**YOUR TASK**
Reproduce the data word for word, keeping every line complete.

**AVAILABLE RECORDS**
Relaxed structures: Cd3ZnS4

In Cd3ZnS4, every Zn atom was replaced by Mg, Sn, Hg or Pb. Each began in the structure of Cd3ZnS4, and the atoms and the lattice relaxed within its symmetry.

Cd3ZnS4 (Cmmm), unstable to distortion according to a learned potential, relaxed in PBEsol (VASP):
{"group": "Cmmm", "cell": {"a": 7.565, "b": 10.616, "c": 3.788}, "sites": [["Cd", "2d", 0, 0, 0.5], ["Cd", "4e", 0.25, 0.25, 0], ["S", "4g", 0.2432, 0, 0], ["S", "4j", 0, 0.2775, 0.5], ["Zn", "2c", 0, 0.5, 0.5]]}

Cd3MgS4 (Cmmm), relaxed in PBEsol (VASP):
{"group": "Cmmm", "cell": {"a": 7.577, "b": 10.717, "c": 3.79}, "sites": [["Cd", "2d", 0, 0, 0.5], ["Cd", "4e", 0.25, 0.25, 0], ["Mg", "2c", 0, 0.5, 0.5], ["S", "4g", 0.2424, 0.5, 0], ["S", "4j", 0, 0.2532, 0.5]]}

Cd3HgS4 (Cmmm), unstable to distortion according to a learned potential, relaxed in PBEsol (VASP):
{"group": "Cmmm", "cell": {"a": 7.86, "b": 10.673, "c": 3.857}, "sites": [["Cd", "2d", 0, 0, 0.5], ["Cd", "4e", 0.25, 0.25, 0], ["Hg", "2c", 0, 0.5, 0.5], ["S", "4g", 0.2261, 0, 0], ["S", "4j", 0, 0.2669, 0.5]]}

Cd3PbS4 (Cmmm), unstable to distortion according to a learned potential, relaxed in PBEsol (VASP):
{"group": "Cmmm", "cell": {"a": 7.825, "b": 11.035, "c": 3.916}, "sites": [["Cd", "2d", 0, 0, 0.5], ["Cd", "4e", 0.25, 0.25, 0], ["Pb", "2c", 0, 0.5, 0.5], ["S", "4g", 0.2329, 0, 0], ["S", "4j", 0, 0.241, 0.5]]}

Cd3SnS4 (Cmmm), held on the lattice of Cd3ZnS4, relaxed in PBEsol (VASP):
{"group": "Cmmm", "cell": {"a": 7.565, "b": 10.614, "c": 3.788}, "sites": [["Cd", "2d", 0, 0, 0.5], ["Cd", "4e", 0.25, 0.25, 0], ["S", "4g", 0.2414, 0, 0], ["S", "4j", 0, 0.2449, 0.5], ["Sn", "2c", 0, 0.5, 0.5]]}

**TASK RESPONSE**
Relaxed structures: Cd3ZnS4

In Cd3ZnS4, every Zn atom was replaced by Mg, Sn, Hg or Pb. Each began in the structure of Cd3ZnS4, and the atoms and the lattice relaxed within its symmetry.

Cd3ZnS4 (Cmmm), unstable to distortion according to a learned potential, relaxed in PBEsol (VASP):
{"group": "Cmmm", "cell": {"a": 7.565, "b": 10.616, "c": 3.788}, "sites": [["Cd", "2d", 0, 0, 0.5], ["Cd", "4e", 0.25, 0.25, 0], ["S", "4g", 0.2432, 0, 0], ["S", "4j", 0, 0.2775, 0.5], ["Zn", "2c", 0, 0.5, 0.5]]}

Cd3MgS4 (Cmmm), relaxed in PBEsol (VASP):
{"group": "Cmmm", "cell": {"a": 7.577, "b": 10.717, "c": 3.79}, "sites": [["Cd", "2d", 0, 0, 0.5], ["Cd", "4e", 0.25, 0.25, 0], ["Mg", "2c", 0, 0.5, 0.5], ["S", "4g", 0.2424, 0.5, 0], ["S", "4j", 0, 0.2532, 0.5]]}

Cd3HgS4 (Cmmm), unstable to distortion according to a learned potential, relaxed in PBEsol (VASP):
{"group": "Cmmm", "cell": {"a": 7.86, "b": 10.673, "c": 3.857}, "sites": [["Cd", "2d", 0, 0, 0.5], ["Cd", "4e", 0.25, 0.25, 0], ["Hg", "2c", 0, 0.5, 0.5], ["S", "4g", 0.2261, 0, 0], ["S", "4j", 0, 0.2669, 0.5]]}

Cd3PbS4 (Cmmm), unstable to distortion according to a learned potential, relaxed in PBEsol (VASP):
{"group": "Cmmm", "cell": {"a": 7.825, "b": 11.035, "c": 3.916}, "sites": [["Cd", "2d", 0, 0, 0.5], ["Cd", "4e", 0.25, 0.25, 0], ["Pb", "2c", 0, 0.5, 0.5], ["S", "4g", 0.2329, 0, 0], ["S", "4j", 0, 0.241, 0.5]]}

Cd3SnS4 (Cmmm), held on the lattice of Cd3ZnS4, relaxed in PBEsol (VASP):
{"group": "Cmmm", "cell": {"a": 7.565, "b": 10.614, "c": 3.788}, "sites": [["Cd", "2d", 0, 0, 0.5], ["Cd", "4e", 0.25, 0.25, 0], ["S", "4g", 0.2414, 0, 0], ["S", "4j", 0, 0.2449, 0.5], ["Sn", "2c", 0, 0.5, 0.5]]}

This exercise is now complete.